Reading and Writing Databricks Tables • connector.databricks

Introduction

This vignette demonstrates how to read from and write to Databricks tables using the custom functions. These functions provide a convenient interface for interacting with Databricks tables, including features like time travel and tagging.

Setup

First, let’s load the necessary libraries and create a connector object:

library(connector.databricks)
library(dplyr)

# Create a ConnectorDatabricksTable object
connector_object <- connector_databricks_table(
  catalog = "my_catalog",
  schema = "my_schema"
)

Writing to a Databricks Table

To write data to a Databricks table, we use the write_cnt() method:

# Create sample data
data <- data.frame(
  id = 1:5,
  name = c("Alice", "Bob", "Charlie", "David", "Eve"),
  age = c(25, 30, 35, 40, 45)
)

# Write data to a table
connector_object |>
  write_cnt(
    x = data,
    name = "my_table",
    overwrite = TRUE,
    tags = list(source = "example", date = Sys.Date())
  )

Mechanism for Writing

The write_cnt() method for ConnectorDatabricksTable objects uses a temporary volume approach to write data. Here’s how it works:

A temporary volume is created in the Databricks file system.
The data is written to this temporary volume as a Parquet file.
The Parquet file is then converted to a Databricks table using SQL commands.
If specified, tags are added to the table.
Finally, the temporary volume is deleted.

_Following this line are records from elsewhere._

Estimates, from a fitted model

For each compound: ML-estimated Debye temperature [K]; ML-estimated formation enthalpy [eV/atom]; ML-estimated highest optical mode frequency [wavenumbers]; ML-estimated point of fusion [kelvin]; ML-estimated thermal conductivity [W/(m K)]
PrGe5Ni6Co: 357, -0.47, 310, 1400, 12
Ti0.798La0.134Zr0.134Al0.934: 461, -0.42, 370, 1800, 13
V6BiS6: 353, -1.01, 400, 1700, 2.6
Al4PrRu: 387, -0.58, 380, 1600, 10
YbPd2As2: 226, -0.85, 260, 1500, 18
Ca5In4Bi5: 160, -0.61, 180, 1000, 11
Ni2CO4: 576, -1.42, 1400, 1600, 5.8
Na3Zn2AsO6: 374, -1.88, 810, 1300, 2.4
Ti0.12Ta0.68CoP: 451, -0.80, 480, 1800, 4.2
VGeCo: 460, -0.35, 330, 1500, 9
LaAgSe2: 215, -1.49, 170, 1500, 0.9
PPd: 295, -0.49, 420, 1200, 18
Cu3As2: 270, -0.06, 260, 1000, 13
La0.06Gd0.94: 173, -0.08, 120, 1500, 6.4
NaSrF3 (Pm-3m): 391, -3.69, 380, 1300, 2.8
Nb0.8CoSb0.99As0.01: 381, -0.37, 290, 1600, 6.1
Sn0.98Te0.02Br4: 106, -0.75, 260, 350, 0.70
YAl4VNi2: 486, -0.54, 400, 1600, 21
SrP3Au: 270, -0.63, 410, 1200, 2.1
Tm0.4Y0.6Os2: 272, -0.28, 270, 2600, 10
BaGa2Te4: 167, -0.92, 230, 1200, 1.1
SrZn2GeSe4: 237, -1.00, 250, 1200, 0.79
Y2Mg7Cr12: 386, 0.04, 340, 1300, 6.3
NiB4: 891, -0.13, 1000, 1700, 41
AsBaLiS4: 231, -1.19, 480, 1100, 1.4
NaLi2MnP3O11: 520, -2.45, 1200, 1100, 2.5
Cr0.8W0.2: 517, 0.06, 330, 2200, 51
ZnRu4Cu3O12: 480, -1.10, 660, 1400, 6.4
DyFeSb2: 242, -0.61, 210, 1500, 8
CsMg2O3: 404, -2.50, 630, 1800, 3.8
SrAlSb: 255, -0.67, 310, 1400, 2.8
SrAl0.97Ga0.03Sn: 232, -0.52, 320, 1300, 7.4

This approach allows for efficient writing of large datasets and provides a way to add metadata (tags) to the table. The use of Parquet as an intermediate format ensures good performance and compatibility with Databricks’ Delta Lake architecture.

Reading from a Databricks Table

To read data from a Databricks table, we use the read_cnt() method:

# Read the entire table
table_data <- connector_object |>
  read_cnt("my_table")

# Read the table at a specific timepoint
historical_data <- connector_object |>
  read_cnt("my_table", timepoint = "2023-06-01 12:00:00 UTC")

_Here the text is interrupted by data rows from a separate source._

## EuSi2 on GaN(000-1)
ML-r2SCAN meta-GGA results
interface energy per unit area: 0.65 J/m2

## HfO$_{2}$ with a crystalline TcN overlayer
ML-r2SCAN meta-GGA results
remark: a learned potential made the glass
unrelaxed work of separation: 2.19 J/m2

compound  symmetry  functional  unscreened Drude plasma energy [eV]
Y2Ga2In3  C2/m  ML-r2SCAN meta-GGA  4.1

Output of a DFT surrogate for known or invented materials:

At the ML-r²SCAN level, Sc₂MgGaO [P4/mmm] shows a longitudinal sound speed of 7.02 km/s.

According to ML-r²SCAN, Fe2Ni6P [Cmmm] has a volume of 11.0 Å³/atom.

According to ML-r²SCAN, CaAgZn [P6₃/mmc] has a reflectance (550 nm) of 73.3 %.

According to ML-r²SCAN, Co4Au5Zn2 [P2/m] has a daylight through a 10 nm film of 23.7 %.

# Read a specific version of the table
version_data <- connector_object |>
  read_cnt("my_table", version = 2)

Mechanism for Reading

The read_cnt method for ConnectorDatabricksTable objects leverages Databricks’ SQL interface and Delta Lake time travel capabilities. Here’s how it works:

A SQL query is constructed based on the table name and any time travel parameters (timepoint or version).
The query is executed on a Databricks SQL warehouse.
The result is streamed back in Arrow format for efficient data transfer.
The Arrow stream is converted to an R data frame.

This method supports time travel, allowing you to read historical versions of the table. The use of Arrow for data transfer provides good performance, especially for large datasets.

Listing Tables

To list tables in the Databricks catalog, use the list_content_cnt() method:

# List all tables
all_tables <- connector_object |>
  list_content_cnt()

# List tables with specific tags
tagged_tables <- connector_object |>
  list_content_cnt(tags = (tag_name == "source" && tag_value == "example"))

The list_content_cnt method can filter tables based on their tags. It translates the tag filtering expression into SQL and queries the Databricks system tables to find matching tables.

Working with Table References

You can create a reference to a Databricks table using the tbl_cnt() method:

table_ref <- connector_object |>
  tbl_cnt("my_table")

# Use dplyr operations on the table reference
filtered_data <- table_ref |>
  filter(age > 30) |>
  collect()

The tbl_cnt() method creates a reference to the table that can be used with dplyr operations. These operations are translated to SQL and executed on the Databricks cluster, allowing for efficient processing of large datasets.

Conclusion

This vignette demonstrated the basic usage of custom functions for reading from and writing to Databricks tables. These functions provide a convenient interface for working with Databricks, including features like time travel, tagging, and easy integration with dplyr operations.

The writing mechanism uses temporary volumes and Parquet files for efficient data transfer, while the reading mechanism leverages SQL queries and Arrow streaming for performance. Both methods take advantage of Databricks’ Delta Lake architecture, providing features like ACID transactions, time travel, and metadata management.

Remember to refer to the documentation of individual functions for more detailed information on their usage and parameters.